Vietnam planning its own ‘Silicon Valley’ in Ho Chi Minh City
- The municipal government of HCMC has submitted plans to develop a large tech zone, that is being dubbed the ‘Silicon Valley of Vietnam’
- 3 HCMC eastern districts will be merged under the proposed plan, which has the backing of the Vietnamese PM
- Substantial city planning and expenditure will be required to attract investors, but Vietnam’s lower operational costs should help
The local government of Vietnam’s financial capital Ho Chi Minh City is forging ahead with plans to develop a large segment of the city into the first technology hub in the country.
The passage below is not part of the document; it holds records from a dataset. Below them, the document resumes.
Estimates, from a fitted model

# ML-estimated energy gap [eV]; ML-estimated melting temperature T_m [K]; ML-estimated bulk modulus K [GPa]; ML-estimated linear thermal expansion coefficient [10⁻⁶ K⁻¹]; ML-estimated thermal conductivity [W m⁻¹ K⁻¹]
Eu2MnGe2Se6O 2.00 1200 42.4 11 1.05
Rb0.76K0.04Fe1.6SeS 0.78 1100 24.4 22 1.73
Co6B4P3O8F15 4.13 900 43.6 14 2.21
Sm0.99La0.01N 1.31 2700 161 9 5.7
Cs2In0.1Sn0.95I5.9 1.20 710 10.5 38 0.392
As2Hg2O7 3.04 980 78 7.6 2.66
PdS0.97Mo0.03O4 (Pmn21) 2.25 750 24.3 15 6.6
Mg0.3Mn0.7SiN2 3.72 1900 185 5.2 8.4
In1.8Cu0.5Se2.2 0.96 1100 42.0 10 2.23
Er4GaSbS9 2.17 1500 69 12 0.84
CsZr2GaAs4O16 4.79 1500 55 6.7 2.44
Rb2TiAl3S8 2.30 1100 22.8 17 1.01
As2C2O 2.52 580 10.0 23 5.5
Cs2Te0.02Se0.98 3.23 920 13.7 35 0.70
Ag2W(I2O7)2 3.26 710 36.9 23 0.68
TbAg4HSe4 1.39 1100 53 17 0.376
Ba3Fe0.95Ga0.05S4I 1.70 1500 36.7 16 0.88
CdBi2Te4 0.30 910 35.8 16 0.87
BaGdCu0.96Tl0.04Se3 1.95 1500 49.2 15 1.09
Rb0.95Cs0.05Zn4Al5Se12 3.08 1300 33.8 12 1.34
Li2Ta2BaO7 3.82 1800 111 13 2.00
Zn2Se3O8 4.36 810 40.1 17 1.61
Zn0.52Mg0.48Ga2O4 4.73 2000 190 7.5 7.8
Cu2NCl 1.98 760 46.5 18 2.27
Ag6GeWO8 1.76 1100 85 14 0.98
BaLi0.47K0.53F3 10.08 1300 59 29 2.07
Cs3Sb0.2Bi1.8Cl9 3.04 930 13.8 35 0.298
Al3Hg2Ag3Te8 1.25 1100 40.3 6.9 0.65
Cu0.665Ga0.635Ge0.36O0.12S1.88 2.30 1200 67 9 1.69
AgAl0.1Ga0.9O2 2.62 1600 162 7.8 4.20
Gd2TiZnS6 (No. 14) 1.07 1500 78 14 0.97
Y0.3Ca0.7Pt3S4 0.79 1500 125 9 2.97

City officials first began planning to cultivate the 22,000-hectare (54,300-acre) swath of land in 2017, according to Vietnamese news outlet VnExpress International, which will see three of Ho Chi Minh City’s eastern districts – the existing hi-tech park in District 9, the university district of Thu Duc, and the upcoming urban and financial center in District 2 – combine to form an “innovative urban area” that is being called by some as “Vietnam’s Silicon Valley”.
Following a meeting with Vietnam’s prime minister in early May this year, the city’s Home Affairs Department drew up a plan for the combined district tentatively being called ‘Eastern Town’. These plans come as Vietnam’s digital maturity continues to flourish – the country is already the third-largest e-commerce market in Southeast Asia despite limited digital infrastructure, and the Vietnamese digital economy is estimated to hit US$33 billion in value by 2025.
Originally, the plan was part of the government’s plans to turn Vietnam’s largest municipality into a smart city by 2020: leveraging scientific research and emerging technologies to resolve issues facing the fast-growing metropolis including rapid population boom, inadequate city planning and management, insufficient healthcare, public transportation, pollution management, and more.
Since then, the plan has developed to appeal to Vietnam’s new generation of ‘techpreneurs’: digital-focused local entrepreneurs who are starting tech companies in Ho Chi Minh City, buoyed by the lower operational costs in Vietnam, as well as the ready supply of lower-cost IT programmer and developer talent pool that has been growing in the country.
“Vietnamese are very entrepreneurial,” stated Jack Nguyen, a partner at the business advisory firm Mazars in Ho Chi Minh City. “They see something work in other countries, or in the US, they’ll give it a shot here in Vietnam.”
The area that Eastern Town is set to encompass already includes modern apartment residential tracts, parts of the city’s central business and finance sector, as well as the resources of the local polytechnic university, which locals who live in the area believe will appeal to the tech-oriented community.
Frederick Burke, a partner at the Ho Chi Minh City-based law firm Baker McKenzie believes the location convergence, as well as the incentives offered to relocate to that area, will help to spur the right talents to move to the new “city within a city” once it is up and running.
“The fact that they give extra incentives to locate there creates an ecosystem where some employees live in the neighborhood,” Burke said. “Therefore, an engineer can jump from one job to another more easily.”
The proposed development lacks a lot of support that a more developed host nation might be able to offer, such as existing high-speed internet infrastructure. But with the institutional support of the prime minister and the local government, the project stands to reinvigorate investments and interests in the homegrown technology scene.
One thing that will set apart Vietnam’s Silicon Valley from the actual Silicon Valley in California is the lack of venture capitalist presence that made the San Francisco-area Silicon Valley into a hotbed of IT innovations and capital spending, estimated at US$275 billion in annual output according to some projections.
Lam Nguyen, managing director of tech market research firm IDC Indochina in Ho Chi Minh City, said another major difference with the American Silicon Valley is that the state government will have to invest significantly to incentivize development of the tech zone, such as building out infrastructure, offering tax breaks to entrepreneurs, and providing the broadband internet bandwidth that the local authorities have already offered.
“What we’ll likely see as key differences between the two is the Ho Chi Minh City project will be a cluster that heavily recruits global and regional companies and [where] entrepreneurial behaviors are likely commissioned by the government, whereas Silicon Valley is more locally grown and has been driven by industry trends and technology innovations,” iterated Lam Nguyen.